■ **Selected passage**:
It's a striking and pretty unpleasant picture, so apologies in advance if you don't have the strongest stomach. The Safe Climate Campaign tweeted it out on Friday afternoon, claiming that the fountain ― visibly spattered with some sort of foul-looking black substance, and with the surrounding floor coated in the stuff ― was an example of Trump's EPA "turning metaphor into reality."
Safe Climate Campaign reportedly told Mashable in an email that the offending drinking fountain was outside the office of Samantha Dravis, the Trump administration's associate administration of the EPA's office of policy. Dravis was selected for the role by EPA administrator Scott Pruitt in February; she did not have previous experience working as an environmental regulator, previously having worked alongside Pruitt to try to stymie the EPA's regulatory efforts in Oklahoma while he was attorney general. Said Safe Climate Campaign:
It is evidently sewage at the water fountain at the water fountain in front of Samantha Dravis' office at the EPA headquarters. ... Sewage flowing from a water fountain in front of a Trump appointee's office really reeks of irony.
To be clear, it's impossible to tell just from the photo what the substance was, but Safe Climate Campaign spokesperson Grace Garver reportedly told Mashable it was "evidently" sewage. What's not up for debate is that seeing a mysterious, gross looking fluid sprayed all over a drinking fountain in the headquarters of the government agency that's meant to regulate clean drinking water is not a great look.

■ **Task**: In one to three sentences, explain why, according to the selected passage, the sight of the fluid on the drinking fountain at the agency's headquarters "is not a great look."

■ **Information**:

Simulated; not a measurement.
{"formula": "Rh2WIn", "space_group": "P4/mmm", "property": "Bader charges", "method": {"name": "r²SCAN, with Bader's analysis of the density", "program": "our DFT code", "known_error": "In our tests on over 100 crystals, our DFT code's and VASP's mean charges of an element differed by 0.01 e in the median, and by about 0.3 e at most, in perchlorates, where our DFT code's match a calculation with all the electrons."}, "notes": ["A Bader charge is not an oxidation state: in a salt it's usually smaller, and in an alloy it also counts how the atoms share the space.", "Our own script averages the atoms' charges, and gives any maximum of the density on a bond between two like atoms of a non-metal or metalloid to those atoms.", "Electrons between the atoms, as in an electride, count as an atom's unless the density has a maximum there.", "The values leave out spin–orbit coupling."], "values": {"mean_charges_e": {"Rh": -0.67, "W": 0.84, "In": 0.51}, "mean_basin_volumes_Å3": {"Rh": 16.4, "W": 13.9, "In": 15.3}}, "structure": {"cell": {"a": 2.864, "c": 7.57}, "sites": [["Rh", "2g", 0, 0, 0.2368], ["W", "1c", 0.5, 0.5, 0], ["In", "1d", 0.5, 0.5, 0.5]], "relaxed_in": "r²SCAN", "starting_structure": "a calculated one from the Alexandria database"}, "ground_state": {"method": "r²SCAN", "program": "our DFT code", "energy_above_hull_meV_per_atom": 64, "magnetic_order": "none"}, "run_times": {"this_property": ["Our DFT code, r²SCAN single point with Bader charges (4 atoms, 3,380 k-points): 19 s on 4 vCPUs (AMD EPYC)."]}}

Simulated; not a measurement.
{"formula": "La2Rh3ZnGa4", "space_group": "P-4m2", "property": "plasma frequency and Fermi velocity", "method": {"name": "r²SCAN", "program": "The DFT code and BoltzTraP2 26.3.1", "known_error": "In our tests on 28 metals, its plasma frequencies missed the measured ones by 13% in the median and were mostly too high, most of all in the magnets Fe and FeSn, at 1.7 and 2.6 times the measured."}, "notes": ["BoltzTraP2 interpolated the bands from 680 irreducible k-points. The sums over the Fermi surface are at 300 K, without spin–orbit coupling. The plasma frequency is Drude's, unscreened. All electrons are taken to have one mean free path λ, which isn't calculated. Correlations that make electrons heavier are left out."], "values": {"plasma_frequency_eV": 4.09, "rms_fermi_velocity_1e5_m_per_s": 4.14, "resistivity_times_mean_free_path_1e-16_ohm_m2": 12.8, "lowest_plasma_frequency_eV": 2.67, "highest_plasma_frequency_eV": 4.64, "resistivity_times_mean_free_path_along_best_axis_1e-16_ohm_m2": 9.94, "resistivity_times_mean_free_path_along_worst_axis_1e-16_ohm_m2": 30.6}, "structure": {"cell": {"a": 4.287, "c": 10.361}, "sites": [["La", "2g", 0, 0.5, 0.2496], ["Rh", "1a", 0, 0, 0], ["Rh", "2g", 0, 0.5, 0.6271], ["Zn", "1b", 0.5, 0.5, 0], ["Ga", "1c", 0.5, 0.5, 0.5], ["Ga", "1d", 0, 0, 0.5], ["Ga", "2g", 0, 0.5, 0.8705]], "relaxed_in": "r²SCAN", "starting_structure": "a calculated one from the Alexandria database"}, "ground_state": {"method": "r²SCAN", "program": "dft", "energy_above_hull_meV_per_atom": 67, "magnetic_order": "none"}, "notes_on_the_results": {"notes": ["The plasma frequency is 4.64 eV in the ab plane and 2.67 along c, with a root mean square of 4.09. On their own k-mesh, these sums have 0.71 states per eV and atom at the Fermi level.", "The resistivity times λ is 9.94 × 10⁻¹⁶ Ω m² in the ab plane and 30.6 along c, with a harmonic mean of 12.8."]}, "run_times": {"this_property": ["r²SCAN single point with band energies (10 atoms, 256 k-points, bands at 50 k-points): 31 s on 4 vCPUs (AMD EPYC).", "r²SCAN single point with band energies, 6 runs (10 atoms, 256 k-points): from 16 s (bands at 126 k-points) to 37 s (bands at 320 k-points) on 16 vCPUs (AMD EPYC), summing to 2.9 min.", "BoltzTraP2, band interpolation and Boltzmann transport, 4 runs (10 atoms, 9 bands): from 4 s (276 irreducible k-points) to 6 s (680 irreducible k-points) on 4 vCPUs (AMD EPYC), summing to 20 s.", "Together these used 50 vCPU-minutes."]}}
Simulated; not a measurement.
{"formula": "LaPd6Zn", "space_group": "P4/mmm", "property": "Bader charges", "method": {"name": "r²SCAN, with Bader's analysis of the density", "program": "our DFT code", "known_error": "In our tests on over 100 crystals, our DFT code's and VASP's mean charges of an element differed by 0.01 e in the median, and by about 0.3 e at most, in perchlorates, where our DFT code's match a calculation with all the electrons."}, "notes": ["Sites are numbered by element in the order of the structure's list, and are given only where an element's atoms differ by 0.05 e or more.", "A Bader charge is not an oxidation state: in a salt it's usually smaller, and in an alloy it also counts how the atoms share the space.", "Our own script averages the atoms' charges, and gives any maximum of the density on a bond between two like atoms of a non-metal or metalloid to those atoms.", "Electrons between the atoms, as in an electride, count as an atom's unless the density has a maximum there."], "values": {"mean_charges_e": {"La": 1.48, "Pd": -0.34, "Zn": 0.55}, "charges_of_unlike_sites_e": {"Pd1": -0.48, "Pd2": -0.14, "Pd3": -0.35}, "mean_basin_volumes_Å3": {"La": 17.9, "Pd": 17.3, "Zn": 11.6}}, "structure": {"cell": {"a": 4.165, "c": 7.668}, "sites": [["La", "1a", 0, 0, 0], ["Pd", "1c", 0.5, 0.5, 0], ["Pd", "1d", 0.5, 0.5, 0.5], ["Pd", "4i", 0, 0.5, 0.2766], ["Zn", "1b", 0, 0, 0.5]], "relaxed_in": "r²SCAN", "starting_structure": "a calculated one from the Alexandria database"}, "ground_state": {"method": "r²SCAN", "program": "our DFT code", "energy_above_hull_meV_per_atom": 64, "magnetic_order": "none"}, "run_times": {"this_property": ["Our DFT code, r²SCAN single point with Bader charges (8 atoms, 648 k-points): 14 s on 4 vCPUs (AMD EPYC)."]}}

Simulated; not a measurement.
{"formula": "SrLa7", "space_group": "Immm", "property": "electric field gradients and quadrupole couplings", "method": {"name": "r²SCAN", "program": "dft", "known_error": "In our tests on 74 crystals, none a known magnet or with a U, 83 quadrupole couplings lay typically 10% from the measured ones, but small ones can be far off, and in four salts with nearly degenerate d orbitals Fe's Mössbauer splittings were mostly 1.6 to 3 times too large."}, "notes": ["The gradients are for atoms at rest. Vzz is the tensor's principal value of largest size. A coupling is the size of eQVzz/h, for the isotope's tabulated quadrupole moment Q (Stone, IAEA, INDC(NDS)-0833, 2021). A site's number counts its element's sites in the structure's order.", "The remaining notes are on the crystal's structure and ground state.", "r²SCAN can give a metal moments that are too large, or that the real one lacks, and can choose the wrong order."], "caution": "Some of these results are doubtful; see the notes after them.", "values": {"sites": {"Sr": {"Vzz_1e21_V_per_m2": 2.9, "asymmetry": 0.65, "isotope": "87Sr", "quadrupole_coupling_size_MHz": 21.4, "highest_NQR_line_MHz": 3.44}, "La1": {"Vzz_1e21_V_per_m2": 4.36, "asymmetry": 0.51, "Vzz_axis": "towards a neighbouring La", "isotope": "139La", "quadrupole_coupling_size_MHz": 21.7, "highest_NQR_line_MHz": 4.53}, "La2": {"Vzz_1e21_V_per_m2": 3.69, "asymmetry": 0.72, "Vzz_axis": "along b", "isotope": "139La", "quadrupole_coupling_size_MHz": 18.4, "highest_NQR_line_MHz": 3.72}, "La3": {"Vzz_1e21_V_per_m2": 3.08, "asymmetry": 0.97, "isotope": "139La", "quadrupole_coupling_size_MHz": 15.3, "highest_NQR_line_MHz": 2.95}}}, "structure": {"cell": {"a": 3.798, "b": 11.89, "c": 14.433}, "sites": [["Sr", "2a", 0, 0, 0], ["La", "2d", 0.5, 0, 0.5], ["La", "4j", 0.5, 0, 0.25], ["La", "8l", 0, 0.2264, 0.3667]], "relaxed_in": "r²SCAN", "starting_structure": "a calculated one from the Alexandria database"}, "ground_state": {"method": "r²SCAN", "program": "dft", "energy_above_hull_meV_per_atom": 34, "magnetic_order": "antiferromagnetic"}, "notes_on_the_results": {"notes": ["At Sr, a coarser mesh of k-points may change the gradient by up to a quarter, or by 0.04 × 10²¹ V/m² where it is small.", "The gradients are those of the magnetic state, whose order, uneven filling of the orbitals or slight distortion can give a site a gradient or an asymmetry that the structure's symmetry forbids. Where it makes a site's atoms differ, the largest is given. Vzz runs from ±1.05 to 3.08 at La3. An NQR line leaves out the hyperfine field of that order, which would split it.", "Where the asymmetry is near 1, Vzz's sign and axis say little.", "The remaining notes are on the crystal's structure and ground state.", "In its magnetic order, a distortion strains the crystal by up to 0.4% and shifts atoms by up to 0.07 Å, which is averaged out in the structure that is given."]}, "run_times": {"this_property": ["r²SCAN single point with electric field gradients, 2 runs (16 atoms, spin-polarised): 5.6 min (180 k-points) and 5.8 min (324 k-points) on 16 vCPUs (Intel Xeon)."]}}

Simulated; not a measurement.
{"formula": "NiRhPdSn", "space_group": "I-4m2", "property": "altermagnetism and spin splitting", "method": {"name": "r²SCAN", "program": "dft", "known_error": "Its classing of a given order agreed with a second analysis for all 137 antiferromagnets in our tests, so it is as sure as the calculated order and structure."}, "notes": ["In the calculated order, spins are opposed in half of the Ni–Ni pairs at 4.08 Å and in half at 4.57 Å. The real crystal's pattern can be another.", "The values leave out spin–orbit coupling.", "The remaining notes are on the crystal's structure and ground state.", "r²SCAN can give a metal moments that are too large, or that the real one lacks, and can choose the wrong order."], "caution": "The crystal's structure or ground state is in some doubt; see the notes after the results.", "structure": {"cell": {"a": 4.076, "c": 7.103}, "sites": [["Ni", "2a", 0, 0, 0], ["Rh", "2c", 0, 0.5, 0.25], ["Pd", "2d", 0, 0.5, 0.75], ["Sn", "2b", 0, 0, 0.5]], "relaxed_in": "r²SCAN", "starting_structure": "a calculated one from the Alexandria database"}, "values": {"is_altermagnet": false, "largest_spin_moment_within_a_sphere_μB": 0.79}, "ground_state": {"method": "r²SCAN", "program": "dft", "energy_above_hull_meV_per_atom": 55, "magnetic_order": "antiferromagnetic", "kind_of_order_is_decided_in_this_method": false}, "notes_on_the_results": {"notes": ["It isn't an altermagnet, since a translation takes one spin's atoms to the other's, which makes the two spins' bands the same at every k-point. None of the orders that were searched is one.", "The remaining notes are on the crystal's structure and ground state.", "The magnetic order is undecided, since the lowest states are too close to rank with confidence.", "In its magnetic order, a distortion strains the crystal by up to 0.3% and shifts atoms by up to 0.02 Å, which is averaged out in the structure that is given."]}}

■ **Output for this exercise**: The mysterious, gross looking fluid was sprayed all over a drinking fountain in the headquarters of the very government agency that is meant to regulate clean drinking water.